Let’s talk about expectations and goal achievement and let’s be honest it’s not the most attractive subject you know it’s not it’s not a sexy subject. I have to say that when I’m working with leaders and I say now let’s look at goal achievement their eyes roll. And if they didn’t think I’d notice, they reach for their favourite distraction.
We all want to achieve goals, but taking the time to set them properly, well that’s another thing. One of the reasons people think it’s a waste of time is because they can’t do Smart or OKR’s right. It even if you’ve got smart down brilliantly or writing OKR’s. There are other factors to keep in mind.
And it those I’m going to cover here.
An overlooked factor in goal achievement is expectations. Because the size of our expectation determines what we set as a goal.
Let’s say my goal is to get a new car, and I’d like a Mercedes-Benz but what I expect is a Nissan then whilst we may set the goal as I want to own a Mercedes-Benz, I’ll end up owning a Nissan because what we want and what we expect are different.
Equally if I want to build a great productive team but have an expectation that building this team is going to be hard work, then as I build the team it will be hard work.

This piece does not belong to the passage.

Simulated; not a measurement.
{"material": "amorphous Si₈₁Zr₁₉ oxynitride with 65% N", "nominal_atomic_percent": {"N": 39.1, "O": 21.05, "Si": 32.28, "Zr": 7.57}, "how_its_cells_were_made": "The learned potential PET-MAD-S 1.6 cooled 6 melts of about 101 atoms (starting temperature 3700 to 4100 K) at 81 to 89 K/ps, with its pressure corrected to DFT's, to 45% of their starting temperature, and then to 300 K in a few ps. VASP, in r²SCAN+rVV10 without spin, then relaxed each glass's atoms and volume at 0 K. Springs kept the hot anions from pairing. So fast a quench leaves more disorder than a real glass has, and the composition may really crystallise or unmix.", "cells": 6, "density": {"method": "The volume that VASP's r²SCAN+rVV10 gave after the learned potential's quench.", "known_error": "It was 4% from the measured density (root mean square) in 45 oxide glasses and dense films.", "g_per_cm3": 3.37}, "thermal_conductivity": {"method": "Calculated by the harmonic theory of Allen and Feldman, in r²SCAN+rVV10 without spin, by our plane-wave PAW DFT code. That relaxed each cell's atoms again at its volume, to 0.003 eV/Å, and found its force constants by perturbation theory, at 500 eV and Γ. They were interpolated to 4×4×4 wavevectors, with the long-ranged forces of the Born charges. A mode's diffusivity sums its couplings to the others by the heat flux, and we gave that sum's delta function a Gaussian's standard deviation of 1.6 to 1.7 meV, which is four spacings of the lower half of the modes. The modes have Bose–Einstein statistics, and the structure is frozen at every temperature. Anharmonicity, the long free paths of sound waves, any electrons' heat and a film's interfaces are left out.", "known_error": "It usually reads low, and it failed its check on films. For about 55 bulk oxide glasses at room temperature, it gave a median 0.8 of the measured value, and 0.65 to 1.1 for eight in ten. About a quarter of those were measured as diffusivities, which we multiplied by our own heat capacities. For 19 oxide and nitride films the median was 0.8 too, but that range was 0.5 to 1.6, and it predicted the changes between one laboratory's films no better than assuming none. In–Zn and In–Ga–Zn oxides read 0.45 to 0.75, and no oxide of Hf or Zr could be checked. Other temperatures are nearly unchecked, and the cold values can be much lower still, as Si₃N₄'s was at 100 K.", "numerical_tests": "In tests on three to fourteen oxide cells each, other k-points, a higher cutoff or HSE06 moved the value at 300 K by under 2%. Twice the atoms moved Al₂O₃'s by 2%, and SiO₂'s by −1 ± 8%. VASP's force constants, with our own sum, agreed within 3% in two cells.", "at_300_k_w_per_m_k": 1.01, "its_standard_error_over_the_cells": 0.01, "by_cell_at_300_k_w_per_m_k": {"1": 0.981, "2": 1.02, "3": 1.03, "4": 0.97, "5": 1.07, "6": 0.995}, "thermal_diffusivity_at_300_k_mm2_per_s": 0.5, "by_temperature_w_per_m_k": {"100 K": 0.411, "150 K": 0.627, "200 K": 0.791, "250 K": 0.915, "300 K": 1.01, "400 K": 1.14, "500 K": 1.22, "600 K": 1.27}}, "minimum_thermal_conductivity": {"method": "Cahill and Pohl's formula, for comparison, with the speeds of sound from Voigt's averages of VASP's r²SCAN+rVV10 elastic constants. For those a learned potential proposed how the ions follow a strain.", "known_error": "For about 75 oxides and nitrides, the value at 300 K was a median 1.0 times the measured one, and 0.7 to 1.6 for eight in ten. Such cells' Young's moduli average about a fifth under the measured ones, so the speeds are probably a tenth low.", "longitudinal_and_transverse_speeds_km_per_s": [7.9, 4.38], "at_300_k_w_per_m_k": 1.3, "at_high_temperature_w_per_m_k": 1.7}, "thermodynamics": {"method": "Our harmonic sums over the same r²SCAN+rVV10 modes of our DFT code, at constant volume.", "known_error": "They weren't checked against measurements. They leave out anharmonicity, expansion, the glass transition and the configurational entropy.", "heat_capacity_j_per_g_k": {"100 K": 0.18, "150 K": 0.308, "200 K": 0.421, "250 K": 0.518, "300 K": 0.598, "400 K": 0.718, "500 K": 0.796, "600 K": 0.848}, "vibrational_entropy_at_300_k_j_per_k_and_mole_of_atoms": 12.6, "zero_point_energy_mev_per_atom": 102.0}, "vibrations": {"method": "Our sums over the same harmonic r²SCAN+rVV10 modes and Allen–Feldman diffusivities of our DFT code, with the cells pooled. A participation ratio is 1 where all atoms share a mode's energy equally.", "known_error": "They weren't checked against measurements. In four cells of various glasses, VASP's wavenumbers agreed within about 5 cm⁻¹ (root mean square). So small a cell describes the lowest band poorly, and overstates a localised mode's participation ratio.", "columns": ["per cent of the modes", "their mean diffusivity in mm²/s", "per cent of the conductivity at 300 K", "their mean participation ratio at Γ", "per cent of the infrared intensity at Γ, by the Born charges of every cell"], "by_wavenumber_per_cm": {"0 to 100": [2.8, 1.127, 10.7, 0.18, 0.3], "100 to 200": [10.8, 0.668, 23.1, 0.3, 1.2], "200 to 300": [12.6, 0.559, 20.9, 0.43, 2.5], "300 to 400": [12.9, 0.514, 17.8, 0.47, 4.1], "400 to 500": [11.6, 0.425, 11.5, 0.44, 8.4], "500 to 600": [8.9, 0.362, 6.3, 0.38, 8.6], "600 to 700": [7.6, 0.306, 3.7, 0.32, 7.5], "700 to 800": [8.1, 0.222, 2.3, 0.27, 13.3], "800 to 900": [7.1, 0.218, 1.5, 0.21, 18.4], "900 to 1000": [7.3, 0.215, 1.2, 0.18, 18.3], "1000 to 1100": [5.8, 0.24, 0.8, 0.16, 10.6], "1100 to 1200": [3.5, 0.181, 0.3, 0.08, 5.3], "1200 to 1300": [0.7, 0.05, 0.0, 0.03, 1.2], "1300 to 1400": [0.2, 0.046, 0.0, 0.02, 0.4]}}, "dielectric_response": {"method": "Perturbation theory in r²SCAN+rVV10 by our DFT code, on a shifted 2×2×2 mesh, with the ions' part from the harmonic modes at Γ. One soft mode can dominate that part in a cell, so these are medians over every cell.", "known_error": "These weren't themselves checked against measurements. In 356 oxide cells both constants were a median 2% above those of a method in VASP, whose static constant erred by about 25% against measured oxides. That one was 1.6 to 1.8 times too high for five of nine films with much La or Zr, and only 0.4 to 0.6 of the four highest measured constants, those of Nb₂O₅, SrTa₂O₆, LaLuO₃ and a bismuth borate.", "electronic_dielectric_constant": 3.98, "static_dielectric_constant": 9.68, "mean_born_charges_e": {"N": -2.48, "O": -2.1, "Si": 3.32, "Zr": 4.48}}, "run_times": ["r²SCAN+rVV10 relaxation, perturbation theory with a field and Allen–Feldman sums in our DFT code, 6 runs (98 to 103 atoms): 299 to 465 s each on 16 vCPUs (AMD EPYC)."]}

I’m not saying that in building a team some effort would not be involved, but because there is an expectation that it will be hard work then I’ll experience more hard work.
We also put these expectations onto other people. So I can be setting a goal for a team member and I have an expectation about what they can achieve or I might have an expectation about how they will go about achieving it. And my expectations may not and probably aren’t the same as the team member. Now if I share my expectations then any differences will become obvious. But if I don’t, well you know where that’s going to lead.
Setting The Pace
One way expectations show up is in using the pacesetting style of leadership. I can set the bar really high, and for some people this would be a delightful challenge, it would be motivating, it would fire them up. Yet for somebody else if the bar was that high they would think I can’t achieve that, it’s not possible, it’s unrealistic there’s no point even trying. And even worse it may have the knock-on effect of them being demotivated and thinking there’s not point even attempting any other goals.
One of the thing about high achievers is that they set the bar high for themselves, they expect themselves to better what they could do before. Now this is great, and you also need to awareness of what’s happening around you. I’ve said before that leadership is firstly learnt through osmosis, we observe others and think that’s what we should do. So if you’re expecting great things of yourself and pushing the envelope constantly. Your team will think that’s what they have to do. And whilst you might like to see this sometimes, often leaders I talk with say that isn’t what they expect of their team all the time.
Lockdown has been tough and you might be experiencing tiredness and fatigue. Our ability to achieve goals at this stage isn’t the same as when we have loads of energy. The difficulty here is that firstly we may still expect ourself to achieve the same thing. Now we’re entering superhuman territory.
Secondly, we may start to set out goals a lot smaller. So we’re dumbing things down and shrinking.
So where is the middle ground you may ask.
Part of this is self-awareness. Knowing you’re tired you can either extend the deadline or revisit the goal. Lower the bar a little, not a lot. When we don’t revisit and make fine-tuning corrections, then we keep at it, and at it, and we burn up our energy still shooting for the moon. Then somewhat battered and bruised we set a new goal, but this has a bar too low.
Win or Lose?
A good question to ask when setting any goal is – Are you playing to win or not to lose?
If it’s the former you’ll fine tune with the expectation that you’ll win. It might take 5 moves instead of the 3 that you’d hoped but you’re still going to win.
If you’re playing not to lose you’ll set your goal and expectations so that you can’t be disappointed, so there is no fine-tuning – and neither is there any meaningful feedback. Over time this habit will see your results shrink and drop off.
In summary, the checklist looks like this.
What’s my goal – what do I want and then what is it I expect. If there is a difference then I’ve not set a goal, I’ve set an aspiration. My expectation is my intention.
Am I playing to win or to lose?
If I’m playing to win I should be picking up on feedback and making adjustments based upon keeping the desire. Yes some tweaks and refinements might need to be made in the short term but the desired endpoint is still kept in mind.
What expectations do I have of others and how am I communicating these, checking the validation with the other person. The discrepancies are a great way of revealing bias.